**Question:**

A beam of light consisting of two wavelengths, 650 nm and 520 nm, is used to obtain interference fringes in a Young’s double-slit experiment.

(a) Find the distance of the third bright fringe on the screen from the central maximum for wavelength 650 nm.

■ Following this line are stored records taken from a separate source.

Relaxed structures from a DFT study of interstitial H at the metastable form of the coincidence interface of Si-terminated NiSi2(111) with O-terminated α-quartz SiO2(0001)

They can include metastable forms and reference structures, such as a clean host or a free molecule. Learned potentials proposed many of the starting structures, and made any amorphous part.

A periodic cell (HNi32Si64), relaxed in r2SCAN:
97
Lattice="10.7722 0 0 0 10.7722 0 0 0 10.7722" pbc="T T T"
Ni 10.75 0.015 0.012
Si 1.338 1.342 1.339
Si 4.027 1.334 1.332
Si 6.736 1.343 1.341
Si 1.362 4.043 1.328
Si 4.043 4.033 1.331
Si 6.74 4.027 1.332
Si 9.421 4.029 1.341
Si 1.35 6.725 1.34
Si 4.035 6.731 1.334
Si 6.731 6.722 1.331
Si 9.432 6.739 1.331
Si 1.33 9.436 1.343
Si 4.039 9.415 1.339
Si 6.723 9.405 1.329
Si 9.422 9.426 1.339
Si 9.247 1.519 1.517
H 8.231 2.534 2.533
Ni 0.076 2.71 2.706
Ni 5.375 2.678 2.675
Ni 2.706 5.382 2.683
Ni 8.087 5.391 2.675
Ni 0.009 8.064 2.687
Ni 5.383 8.06 2.683
Ni 8.054 10.689 2.707
Ni 2.7 10.756 2.687
Si 1.361 1.333 4.039
Si 4.042 1.334 4.03
Si 6.738 1.335 4.024
Si 9.418 1.345 4.024
Si 1.368 4.05 4.048
Si 4.048 4.03 4.026
Si 6.756 4.009 4.006
Si 9.43 4.027 4.023
Si 1.353 6.723 4.029
Si 4.042 6.722 4.031
Si 6.736 6.718 4.027
Si 9.43 6.722 4.031
Si 1.345 9.419 4.028
Si 4.042 9.413 4.029
Si 6.714 9.396 4.048
Si 9.433 9.405 4.039
Ni 2.707 2.687 5.379
Ni 8.087 2.679 5.388
Ni 0.005 5.39 5.386
Ni 5.391 5.374 5.371
Ni 2.693 8.071 5.379
Ni 8.079 8.059 5.38
Ni 0.004 10.761 5.383
Ni 5.375 10.759 5.387
Si 1.35 1.342 6.721
Si 4.035 1.338 6.728
Si 6.731 1.334 6.719
Si 9.431 1.335 6.736
Si 1.354 4.033 6.72
Si 4.043 4.033 6.72
Si 6.736 4.03 6.715
Si 9.43 4.033 6.719
Si 1.345 6.733 6.73
Si 4.043 6.723 6.719
Si 6.731 6.722 6.72
Si 9.428 6.731 6.728
Si 1.346 9.42 6.73
Si 4.031 9.419 6.73
Si 6.733 9.413 6.72
Si 9.422 9.415 6.722
Ni 0.01 2.691 8.061
Ni 5.384 2.686 8.057
Ni 2.694 5.382 8.068
Ni 8.079 5.382 8.057
Ni 5.383 8.071 8.068
Ni 10.769 8.082 8.079
Ni 2.683 10.768 8.078
Ni 8.075 10.757 8.061
Si 1.33 1.346 9.433
Si 4.04 1.341 9.411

(b) What is the least distance from the central maximum where the bright fringes due to both the wavelengths coincide?

**Solution:**

Wavelength of the light beam, $\lambda_{1}=650 \mathrm{~nm}$

Wavelength of another light beam, $\lambda_{2}=520 \mathrm{~nm}$

Distance of the slits from the screen =* D*

Distance between the two slits = *d*

(a) Distance of the *n*th bright fringe on the screen from the central maximum is given by the relation,

$x=n \lambda_{1}\left(\frac{D}{d}\right)$

For third bright fringe, $n=3$

$\therefore x=3 \times 650 \frac{D}{d}=1950\left(\frac{D}{d}\right) \mathrm{nm}$

(b) Let the $n^{\text {th }}$ bright fringe due to wavelength $\lambda_{2}$ and $(n-1)^{\text {th }}$ bright fringe due to wavelength $\lambda_{1}$ coincide on the screen. We can equate the conditions for bright fringes as:

$n \lambda_{2}=(n-1) \lambda_{1}$

$520 n=650 n-650$

$650=130 n$

$\therefore n=5$

Hence, the least distance from the central maximum can be obtained by the relation:

$x=n \lambda_{2} \frac{D}{d}$

$=5 \times 520 \frac{D}{d}=2600 \frac{D}{d} \mathrm{~nm}$

**Note: **The value of *d* and *D* are not given in the question.